Software and Systems: Reval Adds Partner to Boost FX Exposure Management

October 28, 2013
Reval partners with Altas Risk Advisory to provide more accurate FX hedges.

Heeding customer feedback, Reval has added a partner to boost its ability to help companies extract key data from their enterprise resource planning (ERP) systems to measure FX exposures more accurately and better hedge them. The partnership, with risk and exposure management firm Atlas Risk Advisory pairs that firm’s software with its own treasury management system.

Reval, which provides treasury and risk management solutions, announced the partnership Oct. 27 at the start of the Association of Financial Professionals’ annual conference. Atlas joins a number of other firms comprising Reval’s STP Community, which gives its corporate customers efficient access to highly specialized offerings that interact with Reval’s software-as-a-service (SaaS) TRM system.

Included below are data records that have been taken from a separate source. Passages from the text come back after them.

Estimates, from a fitted model

Columns: ML-estimated band gap [eV]; ML-estimated Debye temperature θ_D [K]
Tl$_{2}$SeBr$_{6}$ | 2.04 124
Ho$_{2}$GeO$_{5}$ | 5.50 383
K$_{3}$Pr(AsSe$_{4}$)$_{2}$ | 1.67 161
SrSe$_{2}$ (C2/c) | 1.73 229
lithium hafnate (Li$_{2}$HfO$_{3}$) (Pnma) | 5.85 491
SrTlAuGeSe$_{4}$ | 1.61 159
HgAg$_{3}$AsS$_{5}$ | 1.59 183
Cs2SnBr3.76Cl2.24 | 3.49 118
AlAs0.9Sb0.1 | 1.93 378
NdBiW$_{2}$O$_{9}$ | 3.30 311
Ge$_{3}$WO$_{6}$ | 2.42 316
BiSbSe$_{2}$O | 0.69 184
Rb$_{2}$B$_{2.91}$Co$_{0.09}$SbO$_{8}$ | 3.22 380
CaGdAgSe$_{3}$ | 2.11 221
Ti0.95Zr0.05S2 | 0.79 328
FeSiN$_{2}$ | 2.00 692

Reval began the STP community more than two years ago, recognizing corporates typically bear the brunt of integrating software systems. It canvassed clients to determine what they viewed as best-of-breed technology and then sought contractual obligations with those vendors, tying the systems together to optimize the user experience. Members of the community include FXall, an electronic FX trading platform owned by Thomson Reuters, and money market fund trading and risk management provider ICD.

Justin Brimfield, executive vice president of corporate development and strategy at Reval, said clients expressed a need to more accurately capture and measure their FX exposures, prompting Reval to consider developing the software internally.

“Many of them pointed to a need to better understand their exposures—you can’t accurately hedge what you can’t see,” Mr. Brimfield said. “When a company better understands the full scope of its FX exposures, it can hedge risk more effectively.

Several clients told Reval they were considering using the Atlas system, prompting the technology vendors to strike a dialogue and then align their efforts. Their partnership has been active since early this year and they are now working with a handful companies to ensure the integration aligns with users’ workflow, Brimfield said, adding the firms anticipate officially launching the integrated service by year-end.

The data required to more accurately measure FX exposures can be found in companies’ ERP systems from providers such as Oracle and SAP. However, said Scott Bilter, a partner at Atlas, those systems typically don’t create reports that automatically extract the relevant data from a company’s income-statement and balance sheet, the first part of the problem Atlas’s software resolves.

Its AtlasFX SaaS service also helps treasury executives forecast FX and hedging needs. Mr. Bilter noted that revenues and expenses drive profit and loss (P&L), so companies already focus on forecasting these items. AtlasFX leverages this activity and incorporates it into the hedge forecasting process, making life easier for the business units who do not typically forecast the balance sheet.

“Treasury officials are often tasked with forecasting line item by line item what the balance sheet is going to look like and there’s very little accountability for those numbers,” Mr. Bilter said.

Atlas’s solution provides the latest view of the balance sheet, and then it goes a step further by capturing the relevant P&L activity that has happened since then in order to forecast what the balance sheet exposures are likely to look like at the end of the month or some other future date.

“Out of the box, advanced balance sheet forecasting methodology utilizes forward-looking income statement inputs for accurate balance sheet exposure forecasts,” Reval explains, adding such a method is more reliable than taking daily snapshots of balance sheet statements as a proxy for the future, an approach companies’ sometimes use today.

Capturing that data also allows current-month cash flow hedges to be re-designated into balance sheet hedges for an integrated and comprehensive approach. In addition, the integrated software enables the identification of sources of errors or variances to explain balance sheet hedging results and allow for faster resolution of issues at month’s end, and it allows for more effective compliance with hedge accounting rules.